> [DOCUMENT EXTRACT]:
<<<<

Large packages causing deployment failures

reliability
(jwdean) #1

Raising this topic again for a bit more clarity. This thread describes exactly what we’re encountering along with a possible solution:

Our use case is the deployment of a 200MB file to a remote site with multiple tentacles and a relatively low bandwidth network connection. Concurrent connections effectively saturate the network connection and cause timeouts by exceeding the 2 minute Process Step timeout.

The conclusion of that thread is to adjust this timeout extend the allowed time to deploy the package:

<<add key=“Halibut.PollingRequestMaximumMessageProcessingTimeout” value=“01:00:00”/ >>

Since this seems to be a system-wide change, before doing this I need to understand the impact on other Octopus tasks. What else is impacted by this change? Will this be multiplied by offline tentacles? During regular operations we expect there may be 100’s of offline tentacles. Or are there any more granular controls available, or perhaps a different way to address this now?

Thank you,
Jeff

(Shannon Lewis) #3

Hi Jeff,

Thanks for reaching out. We have had some work going on in this space recently and I’m just trying to get some more information for you from the team.

We’ve seen similar sorts of things happening from servers in Azure, for example, where package transfers greater than 2min cause the connections to drop. You mentioned low bandwidth connection, are you on managed infrastructure?

From your description you have multiple tentacles on the other side of this low bandwidth connection. We’ve talked about something we’ve dubbed an “Edge server” in the past, which would essentially be a package proxy that sat on the tentacle side of the connection and Octopus could push once to it and then the tentacles would source the package from it on their local network. Does something like that sound like it would resolve the issue you’re experiencing?

Any further insight you can provide into your scenario and configuration would be greatly appreciated.

Regards
Shannon

(jwdean) #4

Thanks Shannon,

We manage our own Octopus servers.

We have hundreds of tenants, each representing one customer. Each customer provides a connection based on what their ISPs can provide and what is appropriate for their business. With locations scattered around the world we deal with varying degrees of bandwidth and quality connections. Fundamentally we have little control over those connections other than they are expected to always-on broadband.

There is an edge server concept built into WSUS called Branch Cache that we investigated. There’s no compelling reasons for us to implement that since the delivery model for WSUS is lazy and doesn’t have this type of failure mode. For Octopus, it’s an interesting idea, but I’m not sure it addresses this underlying issue.

Pros:

  1. More effecient use of available bandwidth. Delivering large updates to our fleet is a choke we manage on other systems.

  2. Having tenticals source packages from a system on site should improve update performance at bandwidth limited sites.

Cons/Questions/Thoughts:

  1. Since the timeouts still exist, the package size and bandwidth restrictions may fail delivering to the edge itself.

  2. Would the edge server a true proxy for all tentacle communication between the site and server? Or only for package delivery?

  3. How would it recover when the Edge server is unavailable, or becomes unavailable mid-deployment.

  4. Scale issues may exist as packages collect on a single remote system. In our case the Tentacles are mostly inexpensive and unique physical systems with limited storage.

  5. Perhaps more interesting woudl be a edge server that is a… deplyoment agent… where deployments to related tentacles is offloaded from the primary Octopus server to the edge.

>>>>

> [EXERCISE BRIEF]:
According to the forum thread on large packages causing deployment failures, what is the name of the edge server concept built into WSUS?

> [DATASET ENTRIES]:
<<<<

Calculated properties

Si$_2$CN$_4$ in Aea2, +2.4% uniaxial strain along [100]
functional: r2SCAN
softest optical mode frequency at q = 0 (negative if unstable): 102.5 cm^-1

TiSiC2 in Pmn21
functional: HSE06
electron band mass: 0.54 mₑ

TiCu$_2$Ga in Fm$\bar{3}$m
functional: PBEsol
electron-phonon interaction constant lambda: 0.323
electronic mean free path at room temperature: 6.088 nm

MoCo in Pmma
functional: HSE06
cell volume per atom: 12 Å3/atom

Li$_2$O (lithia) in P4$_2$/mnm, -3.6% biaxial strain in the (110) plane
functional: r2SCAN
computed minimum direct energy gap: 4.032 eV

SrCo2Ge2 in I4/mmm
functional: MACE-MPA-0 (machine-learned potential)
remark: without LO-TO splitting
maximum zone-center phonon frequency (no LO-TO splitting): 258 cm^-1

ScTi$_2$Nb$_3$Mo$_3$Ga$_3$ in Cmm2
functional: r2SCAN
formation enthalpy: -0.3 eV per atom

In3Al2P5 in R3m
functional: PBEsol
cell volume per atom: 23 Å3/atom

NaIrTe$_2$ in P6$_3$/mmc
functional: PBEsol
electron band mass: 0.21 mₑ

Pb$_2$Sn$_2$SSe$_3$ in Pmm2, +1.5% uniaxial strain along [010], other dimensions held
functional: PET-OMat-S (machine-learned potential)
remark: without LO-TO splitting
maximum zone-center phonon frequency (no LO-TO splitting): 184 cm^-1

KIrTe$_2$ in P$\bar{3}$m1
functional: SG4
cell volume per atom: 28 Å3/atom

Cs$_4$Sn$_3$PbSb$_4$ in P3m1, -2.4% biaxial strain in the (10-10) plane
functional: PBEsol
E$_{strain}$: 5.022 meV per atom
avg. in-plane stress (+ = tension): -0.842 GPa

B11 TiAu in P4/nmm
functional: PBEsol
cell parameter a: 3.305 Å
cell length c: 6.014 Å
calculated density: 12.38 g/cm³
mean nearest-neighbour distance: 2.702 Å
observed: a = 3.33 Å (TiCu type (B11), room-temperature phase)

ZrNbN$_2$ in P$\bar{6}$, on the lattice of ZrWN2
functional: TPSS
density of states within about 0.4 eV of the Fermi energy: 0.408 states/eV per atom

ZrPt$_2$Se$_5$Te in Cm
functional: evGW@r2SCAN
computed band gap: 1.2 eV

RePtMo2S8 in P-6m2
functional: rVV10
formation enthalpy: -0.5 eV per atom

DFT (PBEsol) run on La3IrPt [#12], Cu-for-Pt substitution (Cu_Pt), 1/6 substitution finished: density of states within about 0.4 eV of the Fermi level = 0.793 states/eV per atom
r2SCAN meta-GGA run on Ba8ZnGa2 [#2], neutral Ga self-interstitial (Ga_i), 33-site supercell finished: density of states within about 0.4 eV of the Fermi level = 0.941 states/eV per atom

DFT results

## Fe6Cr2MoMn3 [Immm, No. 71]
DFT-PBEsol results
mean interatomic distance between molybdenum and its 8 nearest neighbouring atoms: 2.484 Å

>>>>

> [REPLY]:
Branch Cache